Upon solving #(1)# and #(2)# for #"pK"_a#, we obtain (using #"pK"_a + "pK"_b = 14#):

#"pK"_a = "pH"_b - log((["In"^(-)])/(["Hin"]))# #" "" "" "bb((3))#

#"pK"_a = "pH"_a + log((["HIn"])/(["In"^(-)]))# #" "" "" "bb((4))#

Setting #(3)# equal to #(4)# gives:

#"pH"_b - log((["In"^(-)])/(["Hin"])) = "pH"_a + log((["HIn"])/(["In"^(-)]))#

#Delta"pH"_(ab) = "pH"_b - "pH"_a = 2.60#

#= log((["In"^(-)])/(["Hin"])) + log((["HIn"])/(["In"^(-)]))#

Since the acid/base ratios are numerically equal in different scenarios, call the ratio #c_(ab)#.

#2.60 = 2log(c_(ab))#,

#=> c_(ab) = 10^(1.30) = 19.95#

So, if #19.95 = (["HIn"])/(["In"^(-)])# (as it must be to see only #"HIn"#), then

#19.95["In"^(-)] = ["HIn"]# #" "" "" "" "" "bb((5))#

and that means #["HIn"]# is #bb19.95# times more present than #["In"^(-)]#.

We know that

#%"HIn" + %"In"^(-) = 100%#,#" "" "bb((6))#

so since #%"In"^(-) cdot 19.95 = %"HIn"# from #(5)#, plug that into #(6)# to get:

#%"HIn" + (%"HIn")/(19.95) = 100%#.

Solving this, we get:

#%"HIn"(1 + 1/19.95) = 100%#

#=> color(blue)(%"HIn") = (100/(1 + 1/19.95))% = color(blue)ul(95.2%)#

to see only the acidic color.

What percent of #"In"^(-)# is required to see only the basic color?

EXAMPLE

Methyl red would be an example with a #"pH"# range of #4.40 - 6.20#, or #1.80# #"pH"# units.

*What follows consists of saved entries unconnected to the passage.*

Estimates, from a fitted model

For each compound: ML-estimated elastic stiffness constant C12 [GPa]; ML-estimated Debye temperature [kelvin]
ZnH, 47 330
TlP, 43 200
Sb2Te2.91S0.09, 20 160
Cu0.1W0.9, 200 360
NiAg3, 100 250
NiIF, 32 200
Mn2.43Fe0.47Ca0.096Cd0.024Al1.98Si3O12, 110 720
TbO6, 22 250
Eu0.28Ir0.72, 120 200
Co0.84Pt1.16, 130 310
CuGa4, 40 320
Ge0.4Sn0.6 (I4_1/amd, No. 141), 42 240
Mg0.99Pd0.01O2H2 (P-3m1, No. 164), 41 580
Mg0.95Mn0.05O2H2, 44 570
Mg0.97Ga0.03, 24 390
Cd3SiP8, 44 320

compound; method; remark; work of separation [J/m^2]
bilayer Ti2AsSe2; ML-r2SCAN+rVV10; this method failed a lab check; 0.373
bilayer ScO(OH); ML-r2SCAN+rVV10; this method failed a lab check; 0.713
Zn2In2Se5 (2L); ML-r2SCAN+rVV10; this method failed a lab check; 0.379
NaCuAsO3F(OH) (2L); ML-r2SCAN+rVV10; this method failed a lab check; 0.570
bilayer TlGeTe3; ML-r2SCAN+rVV10; this method failed a lab check; 0.318
BiBr3 (2L); ML-r2SCAN+rVV10; this method failed a lab check; 0.179
Ti5P2Te4 (2L); ML-r2SCAN+rVV10; this method failed a lab check; 0.379
MoZnTeO6 (2L); ML-r2SCAN+rVV10; this method failed a lab check; 0.539
bilayer BaEu2O4; ML-r2SCAN+rVV10; this method failed a lab check; 0.422
PdTeBr (2L); ML-r2SCAN+rVV10; this method failed a lab check; 0.380
NaB(OH)4 (2L); ML-r2SCAN+rVV10; this method failed a lab check; 0.563
Mg2Al2Se5 (2L); ML-r2SCAN+rVV10; this method failed a lab check; 0.239
bilayer SnSeS; ML-r2SCAN+rVV10; this method failed a lab check; 0.250
CoO(OH) (2L); ML-r2SCAN+rVV10; this method failed a lab check; 0.877
CoGe2 (2L); ML-r2SCAN+rVV10; this method failed a lab check; 0.479
AgPH2O2 (2L); ML-r2SCAN+rVV10; this method failed a lab check; 0.233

Sr3Y12BeZn21 in C2/m, No. 12
functional: ML-r²SCAN
density: 5.54 g/cm³

Cu8Cd3PdMn4Te8Se8 in Imm2
functional: ML-r²SCAN+rVV10
density: 5.92 g/cm³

amorphous Te56As27Ge17 by ML-r2SCAN meta-GGA (remark: a learned potential made the glass) → low-frequency dielectric constant 22.2
rhombohedral Ba1 Li4 P2 [#166], interstitial barium (Ba_i), at the defect's most favorable μ limit by ML-r2SCAN with HSE06 band edges (remark: further charges may be stable) → defect formation enthalpy with the Fermi energy at midgap 2.33 eV
Ba0.5Pb0.5Zr0.5Sn0.5O3/Ba0.5Pb0.5SnO3 heterostructure on PbHf0.5Sn0.5O3(001) by an ML model of a dielectric-dependent hybrid + spin-orbit coupling (remark: this method failed a lab check) → valence band lineup (first layer measured from the second layer) 0.36 eV
orthorhombic La4 Rh3 Te1 [#65] by ML-GGA-PBEsol → shear modulus μ 21.9 GPa
amorphous B2O3-HfO2-TiO2 (29.9 mol% B2O3 and 18.2 mol% TiO2, balance HfO2) by ML-r2SCAN meta-GGA (remark: a learned potential made the glass) → low-frequency dielectric constant 11.7
trigonal ordered CaSe0.5S0.5 [#156] by ML-r2SCAN+rVV10 → m_h* 1.01 m_e
hexagonal Co2 Fe3 Y1(21-31) surface [#191] by an ML model of the study of adsorption in HSE06+D4 (starting from r2SCAN's structures) → energy change on oxygen adsorption using the HSE06 hybrid functional with Grimme's D4 dispersion -2.05 eV
W3BeC3 [Cmcm], (114) surface by ML-r2SCAN meta-GGA → vacuum work function 4.37 eV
## Bi (space group C2/m), dilute Al solute
ML-r2SCAN+rVV10 results
dissolution energy from the elemental solute: 0.59 eV

## ZrNiBi (space group No. 216)
ML-DFT-r2SCAN results
shear modulus G: 43.5 GPa

## HfSi3O8 (space group No. 154), paired Hf-on-Si and Si-on-Hf antisites, charge: 0
ML-DFT-r2SCAN results
formation energy of a pair of neighbouring anti-site defects: 2.36 eV

## CdMgS (18.75% Cd)/ZnSTe (37.5% Te) grown on InP(110)
ML-HSE06+SOC results
remark: this method failed a lab check
barrier height for holes going from the first layer to the second layer: -1.67 eV

## Ca2InN (space group No. 194)
ML-DFT-r2SCAN results
heat of formation: -0.78 eV/atom

## SrMgGa (space group P-62m), (11-20) surface
ML-DFT-PBEsol results
E_surf: 0.73 J m⁻²

## scandium monosilicate (Sc2SiO5) (space group No. 15), (001) slab, from the bulk band edges
ML-DFT-r2SCAN results
ionization energy: 6.64 eV

## Mn4SnBi3 (space group No. 194)
ML-r2SCAN+rVV10 results
heat of formation: -0.03 eV/atom

## HfV6Rh (space group No. 129), (001) slab
ML-DFT-PBEsol results
E_surf: 2.41 J m⁻²

## sodium carbodiimide (Na2CN2) (space group No. 139), V_N defect
ML-DD-RSH-CAM results
remark: further charges may be stable
trap level E_t − E_v (+/0): 4.99 eV

## ScGa2 (space group P63/mmc)
ML-DFT-r2SCAN results
estimated bandgap: 0.00 eV

## Os2ZnSi (space group No. 63)
ML-DFT-r2SCAN results
shear modulus G: 113 GPa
Predictions of a model fitted to DFT for possibly hypothetical materials

When ScI3 [C2/m] is calculated with ML-r2SCAN and r2SCAN+rVV10, the Δn is 0.217.
When TeCrAs$_{2}$O$_{7}$ [C2, monoclinic] is calculated with ML-HSE06, on the structure from r2SCAN+U, of the electrons alone, at long wavelengths, the Δn is 0.158.
When potassium hexafluoropalladate(IV) (K$_{2}$PdF$_{6}$) [P4$_{2}$/mnm, tetragonal] is calculated with ML-HSE, the Δn is 0.019.
We ran ML-HSE on Co$_{2}$Sr$_{3}$O$_{5}$I$_{2}$ [Imm2, orthorhombic] and found that its Δn is 0.259.
We ran ML-r²SCAN on ScCuTeSe [Cc, monoclinic] and found that its Δn is 0.130.
We ran ML-r2SCAN, of the electrons alone, at long wavelengths on K$_{3}$Sb$_{2}$Br$_{9}$ [Pnma, orthorhombic] and found that its Δn is 0.060.
When Ge$_{2}$ON$_{2}$ [P$\bar{1}$, triclinic] is calculated with ML-r2SCAN, of the electrons alone, at long wavelengths, the Δn is 0.125.
When K13BaMg3As6P [P-1] is calculated with ML-HSE, the Δn is 0.122.
When MoBaS$_{3}$ [Cc, monoclinic] is calculated with ML-HSE, the Δn is 0.844.
When Be$_{8}$Li$_{3}$KF$_{20}$ [C2, monoclinic] is calculated with ML-r2SCAN0, of the electrons alone, at long wavelengths, the Δn is 0.002.
We ran ML-HSE on NbS$_{4}$Br$_{2}$O$_{17}$ [P1, triclinic] and found that its Δn is 0.402.
When Cu(SiH3)2I [C2/c] is calculated with ML-HSE, the Δn is 0.203.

ML estimates for real and hypothetical materials:

Formula  Symmetry  System  Functional  Remark  Trap level E_t − E_v (0/−1) [eV]
Ta4Co5As5  I-4  C on As's site  ML-r²SCAN with HSE06 band edges  further charges may be stable  1.1
Mg3TeSe2  Cc  V_{Se} defect  ML-r²SCAN+rVV10 with HSE06 band edges  further charges may be stable  3.1
TiS2  R-3m  O on S's site  ML-r²SCAN+rVV10 with HSE06 band edges  further charges may be stable  0.9
ScTaO4  P2/c  Ti_{Ta} defect  ML-r²SCAN with HSE06 band edges  further charges may be stable  1.1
Within ML-r2SCAN, O₇Pr₃Re (Amm2) (T = 300 K) is found to have a κ_L at 100 nm grain size of 1.86 W/(m K). Na₂O₆SnTe (P2₁/c) (T = 300 K) was studied in ML-r2SCAN+U, where its κ_L at 100 nm grain size equals 4.6 W/(m K). ClCr₃Cu₅O₁₂ (P6₃) (T = 300 K) was studied in ML-r2SCAN+U, where its κ_L at 100 nm grain size equals 1.15 W/(m K). HKMoO₃ (P1̄) (T = 300 K) was studied in ML-r2SCAN, where its κ_L at 100 nm grain size equals 1.29 W/(m K).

# A fitted model's guesses for possibly hypothetical materials

Crystal  Space group  Method  in-plane (ab) electron effective mass [m_0]
Fr2ThF6  P-62m  ML-r2SCAN  0.54
Rb2KNp2O7  I4/mmm  ML-r2SCAN  1.83
KNbF6  R-3  ML-r2SCAN  27.4
Li2CaHfF8  I-4  ML-r2SCAN  24.2
RbBa3FeO6  R-3c  ML-r2SCAN  9.4
Y(OH)3  P63/m  ML-r2SCAN  0.69
LiInSiSe4  I-4  ML-r2SCAN+rVV10  0.31
RaSc2OsH8  P4_2/mmc  ML-r2SCAN  1.03
NaSbSeO  R3m  ML-r2SCAN  0.264
Na3MnNi3O8  R-3m  ML-r2SCAN+U  1.15
scheelite-type calcium selenate  -  ML-r2SCAN  0.55
Li6TaVS8  P-4m2  ML-r2SCAN  4.3
BaP2TeS8  R-3  ML-r2SCAN  1.08
K3Se2O  P-31m  ML-r2SCAN+rVV10  1.49
Y2Sc3InB2O12  I-4m2  ML-r2SCAN  0.84
MnSn4O5  I4  ML-r2SCAN+rVV10  0.44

ML estimates for materials that may not exist (not first-principles results)

Y6AlS4 (Cmcm), neutral V_Al center, aluminum chemical potential at its upper limit; ML-r²SCAN; energy of formation 2.08 eV
LaSc3Co4O12 (Im-3), neutral V_O center, oxygen chemical potential at its upper limit; ML-r²SCAN; energy of formation 3.87 eV
Ag2HgAsSe3S (Cm), neutral V_Ag center, silver chemical potential at its upper limit; ML-r²SCAN; energy of formation 0.44 eV
Ti5GeN4 (P6_3/mmc), neutral V_Ge center, germanium chemical potential at its upper limit; ML-r²SCAN; energy of formation 1.04 eV
Ta4ZrN6 (Cmcm), neutral V_N center, nitrogen chemical potential at its upper limit; ML-r²SCAN; energy of formation 2.65 eV
Ti12ZnAl3 (P4/mmm), neutral V_Al center, aluminum chemical potential at its upper limit; ML-r²SCAN; energy of formation 3.68 eV
AcPt (Cmcm), neutral V_Pt center, platinum chemical potential at its upper limit; ML-r²SCAN; energy of formation 2.61 eV
Ni3SbN (Pm-3m), neutral V_N center, nitrogen chemical potential at its upper limit; ML-GGA-PBEsol; energy of formation -0.23 eV
Rb2Al2W3TeO16 (P2), neutral V_O center, oxygen chemical potential at its upper limit; ML-r²SCAN; energy of formation 1.72 eV
Sr2ZrO4 (I4/mmm), neutral V_O center, oxygen chemical potential at its upper limit; ML-PBE0; energy of formation 6.40 eV
Nb5GaP2 (I4/mcm), neutral V_P center, phosphorus chemical potential at its upper limit; ML-r²SCAN; energy of formation 3.92 eV
CaScAu2 (P4/mmm), neutral V_Au center, gold chemical potential at its upper limit; ML-r²SCAN; energy of formation 1.81 eV
Rb3Lu3S2Se4 (C2/m), neutral V_Se center, selenium chemical potential at its upper limit; ML-r²SCAN; energy of formation 4.94 eV
Mg2ZnSi2 (P-1), neutral Zn vacancy, Zn-rich; ML-r²SCAN; energy of formation 0.41 eV
Al4(N2O6)3 (C2), neutral V_Al center, aluminum chemical potential at its upper limit; ML-r2SCAN+rVV10; energy of formation 11.08 eV
NiSnAsTe (R3m), neutral Sn vacancy, Sn-rich; ML-r²SCAN; energy of formation 1.19 eV
Y3Mn3B2MoO12 (P2_1), neutral V_Mn center, manganese chemical potential at its upper limit; ML-r²SCAN; energy of formation 1.86 eV
HfNb5C6 (C2/m), neutral C vacancy, C-rich; ML-r²SCAN; energy of formation 0.22 eV
AgGaSe2 (I-42d), neutral Ga vacancy, Ga-rich; ML-r2SCAN+rVV10; energy of formation 3.72 eV
BiLa3S6 (F222), neutral S vacancy, S-rich; ML-r²SCAN; energy of formation 2.61 eV
Cs4SrTe2O9 (P-3m1), neutral V_O center, oxygen chemical potential at its upper limit; ML-r²SCAN; energy of formation 2.03 eV
Zn2CdS3 (Cc), neutral V_S center, sulfur chemical potential at its upper limit; ML-r2SCAN+rVV10; energy of formation 3.31 eV
Zr4Sc4Ge3BiTe4 (P2), neutral Te vacancy, Te-rich; ML-r2SCAN+rVV10; energy of formation 4.09 eV
VTaO5 (C2/c), neutral O vacancy, O-rich; ML-r2SCAN+U; energy of formation 4.09 eV
Y3WH7 (C2/c), neutral H vacancy, H-rich; ML-r²SCAN; energy of formation 1.34 eV
Cu2TeMoRu2O12 (I4mm), neutral V_O center, oxygen chemical potential at its upper limit; ML-r²SCAN; energy of formation 1.68 eV
zinc ferrite (Imma), neutral V_Zn center, zinc chemical potential at its upper limit; ML-r2SCAN+U; energy of formation 4.99 eV
Cs4Na3LaAu8 (Pm), neutral V_Na center, sodium chemical potential at its upper limit; ML-r²SCAN; energy of formation 0.94 eV
Hf2ZrRh (P4/mmm), neutral V_Rh center, rhodium chemical potential at its upper limit; ML-r²SCAN; energy of formation 2.78 eV
Sr4Hf3O10 (I4/mmm), neutral V_O center, oxygen chemical potential at its upper limit; ML-r²SCAN; energy of formation 6.76 eV
Zr7Ti22TaMo3O33 (Cm), neutral V_O center, oxygen chemical potential at its upper limit; ML-r²SCAN; energy of formation 5.01 eV
Ni3Cu4Zn (C2/m), neutral Ni vacancy, Ni-rich; ML-r²SCAN; energy of formation 1.03 eV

Machine-learning estimates for materials that may not exist (not simulated directly)

Task: estimate the ML-r²SCAN result for rhombohedral Dy2 S3 [#167] (remark: 4f levels left out).
Answer: estimated E_gap 2.99 eV

Q: What does ML-r²SCAN give for monoclinic Nb1 Pd4 Pt2 Rh12 Zr3 [#12]?
A: The heat of formation is -0.53 eV per atom.

Task: estimate the ML-r²SCAN result for AlZr4N2Se [P-6m2].
Answer: shear elastic modulus 98 GPa

Task: estimate the ML-r²SCAN result for HgZnOSe [P-1] (remark: without LO-TO splitting).
Answer: highest-frequency Γ mode without LO–TO splitting 558 cm^-1

Q: What does ML-r²SCAN give for cubic H6 Mn1 Sr2 [#225]?
A: The isotope-pure κph at T = 300 K, averaged over directions (BTE, r2SCAN) is 10.4 W/mK.

Task: estimate the ML-r²SCAN result for orthorhombic Ba1 Cr1 Cu1 O5 Sr1 [#33].
Answer: bulk elastic modulus 103 GPa

Q: What does ML-r²SCAN+rVV10 give for 1L MoSSe (Se side down)/Rh(111)?
A: The unrelaxed W_sep is 1.40 J/m2.

Q: What does ML-r²SCAN give for non-crystalline Si–Sc–O–N (35.8 at.% Si, 1.5 at.% Sc, 40.1 at.% O and 22.6 at.% N) (remark: a learned potential made the glass)?
A: The estimated electronic band gap taking tail states into account is 3.27 eV.

Task: estimate the ML-r²SCAN+rVV10 result for monoclinic Mn3 S5 Zr1 [#13].
Answer: hole effective mass 1.13 mₑ

Task: estimate the ML-r²SCAN+rVV10 result for two-layer CoO2Cl (remark: this method failed a lab check).
Answer: work of separation 0.308 J/m2

Q: What does ML-r²SCAN+rVV10 with HSE06 band edges give for 1L WSi2N4/RuO2(110) (remark: this method failed a lab check)?
A: The electron injection barrier is 2.06 eV.

Task: estimate the ML-r²SCAN result for cubic Dy3 In4 S1 Te3 Tm1(110) [#218].
Answer: E_vac − EF 3.58 eV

A fitted model's guesses for known or invented materials (not calculations).

crystal  symmetry  case  theory  remark  result
monoclinic ScLa3O6  No. 11  -  ML-r2SCAN+rVV10  -  electron effective mass 1.22 m_e
hexagonal V5Ge3La  No. 193  -  ML-r2SCAN  -  predicted electronic band gap 0.00 eV
β-AlGa0.75In0.25O3/β-Ga0.5Al1.5O3 interface on β-Al0.75In0.5Ga0.75O3(010)  -  -  an ML model of a dielectric-dependent hybrid with spin–orbit coupling  this method failed a lab check  electron barrier from β-AlIn0.25Ga0.75O3 into β-Al1.5Ga0.5O3 0.78 eV
rhombohedral IrV3Zr2  No. 166  -  ML-r2SCAN  -  Drude plasma frequency 3.30 eV
film of a-Hf0.7Ti0.3O2 on GaN  -  -  ML-r2SCAN with hybrid band edges  a learned potential made the glass; this method failed a lab check  conduction band offset (Hf0.7Ti0.3O2 relative to GaN) 1.25 eV
non-crystalline Al10Te52Ge38  -  -  ML-r2SCAN+rVV10  a learned potential made the glass  E_form -0.04 eV per atom
bcc Ta  -  dilute solid solution of silver  ML-r2SCAN  -  dissolution energy from the elemental solute 1.00 eV
CdMgTe2  I-42d  -  ML-r2SCAN and r2SCAN+rVV10  -  ε(0) 8.6
triclinic LiH15C16SO8  No. 2  -  ML-r2SCAN  -  mean κ_lat at 300 K with no phonon–isotope scattering (r2SCAN phonon BTE) 1.33 W/(m·K)
cubic Lu2P2Ni7  No. 227  neutral Lu vacancy defect (Vac_Lu), Lu-rich  ML-r2SCAN+U  -  formation energy 3.70 eV
monoclinic Y2Si2O7  No. 12  native Y interstitial (Y_i)  ML-r2SCAN with HSE06 band edges  further charges may be stable  acceptor ionization energy (0/-) 6.11 eV
Ag3Sc in contact with a-ZrO2  -  -  ML-r2SCAN  a learned potential made the glass  unrelaxed W_sep 2.44 J/m²
monoclinic In2CsF7(11-1) slab  No. 15  from the bulk band edges  ML-HSE06  -  ionization potential (IP) 10.24 eV
SrSi7P10  P1  interstitial H  ML-r2SCAN with HSE06 band edges  further charges may be stable  E(+/0) - E_VBM 1.32 eV
(Ca,Zr)O_x-inserted amorphous SiO2/HfO2 at a cation dose of 10.9×10¹⁴ cm⁻² (50% Ca, 50% Zr)  -  -  ML-r2SCAN  a learned potential made the glass; this method failed a lab check; the HfO2 is largely crystalline  V_t shift -0.494 V
cubic PbAg6Br8  No. 225  -  ML-r2SCAN+rVV10  -  predicted electronic band gap 1.57 eV
cubic YGa3N4  No. 215  N antisite on the Y site (N_Y), in the growth that favours it most  ML-r2SCAN with HSE06 band edges  further charges may be stable  energy of defect formation with the Fermi level at the gap centre 5.71 eV
K2AgIrCl6  P-3m1  -  ML-r2SCAN+rVV10  -  formation enthalpy -1.36 eV per atom
cubic ordered AlSb0.25As0.75  No. 215  native Sb interstitial (Sb_i), in the growth that favours it most  ML-r2SCAN+rVV10 with HSE06 band edges  further charges may be stable  energy of defect formation with the Fermi level at the gap centre 3.79 eV
orthorhombic Ag7SeS2F2  No. 44  -  ML-r2SCAN  -  predicted electronic band gap 0.00 eV
Sc2CoZn  P4/mmm  -  ML-r2SCAN  -  formation enthalpy -0.36 eV per atom
Ti3Pt5/Si(100) interface, with B segregated at the interface  -  -  ML-r2SCAN  -  interfacial energy γ 0.65 J/m²
orthorhombic Re4NdGe2  No. 58  interchange of one Re atom and one Ge atom, charge: 0  ML-r2SCAN  -  close anti-site pair energy 2.51 eV
crystalline Hf3TaN4 in contact with a-Al2O3, with 4.5 interfacial O atoms per nm²  -  -  ML-r2SCAN  a learned potential made the glass  unrelaxed W_sep 4.70 J/m²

It turns red below #"pH"# #4.40# ("acidic", dominated by #"HIn"#), and yellow above #"pH"# #6.20# ("basic", dominated by #"In"^(-)#).

That is, the acidic #"HIn"# color is seen below #"pH"# #4.40#, and the basic #"In"^(-)# color is seen above #"pH"# #6.20#.

Using the methyl red example for a reality check, we have that its #"pK"_a# is #4.95#.

That means that from #(1)# and #(2)#:

#4.95 = 6.20 - log((["In"^(-)])/(["Hin"]))#

#4.95 = 4.40 + log((["HIn"])/(["In"^(-)]))#

In this case, it's an example where the ratios of acid and base are not equal in either case.

See if you can show that #color(green)(%"In"^(-) = 94.7%)# to see the basic (yellow) color at #color(green)("pH" = 6.20)#, and that #color(green)(%"HIn" = 78.0%)# to see the acidic (red) color at #color(green)("pH" = 4.95)#.